However, a deeper analysis shows this is not the entire story. Airlines often make use of operating leases for their most expensive purchase—aircraft. Operating leases is an off-balance sheet financing item in which an asset is leased for a period less than its economic life without any transfer of ownership.

Spirit Airlines’ net debt plus operating leases to EBITDAR ratio at the end of fiscal 2014 was 2.0x. This number is higher than other low-cost carriers Southwest (LUV) and Allegiant Airlines (ALGT), which were at 1.4x and 1.1x, respectively.
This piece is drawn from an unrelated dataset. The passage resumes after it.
{"formula": "Si: the Si(001) surface with 1 Cl, 1 P, 1 Si and 2 H added, structure 748ef0", "xc": "PBEsol", "energy relative to the starting structure [eV]": -3.64}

However, it is lower than American Airlines (AAL) and JetBlue Airways (JBLU), at 3.6x and 3.1x, respectively.


Although Spirit Airlines’ (SAVE) leverage is currently not a concern, it is still important for investors to track its leverage. The airline industry fundamentals have improved tremendously and margins are expected to have reached its peak. If margins decline, as analysts estimate, it would mean reduced cash flows. This would make it difficult to make interest payments and leaving little on the table for investors.

On the other hand, if SAVE does manage to maintain this balance between debt and cash, it would put the airline in a much better position than peers with significant debt.

Investors can gain exposure to airline stocks by investing in the iShares Transportation Average ETF (IYT), which invests ~24% of its portfolio in airlines.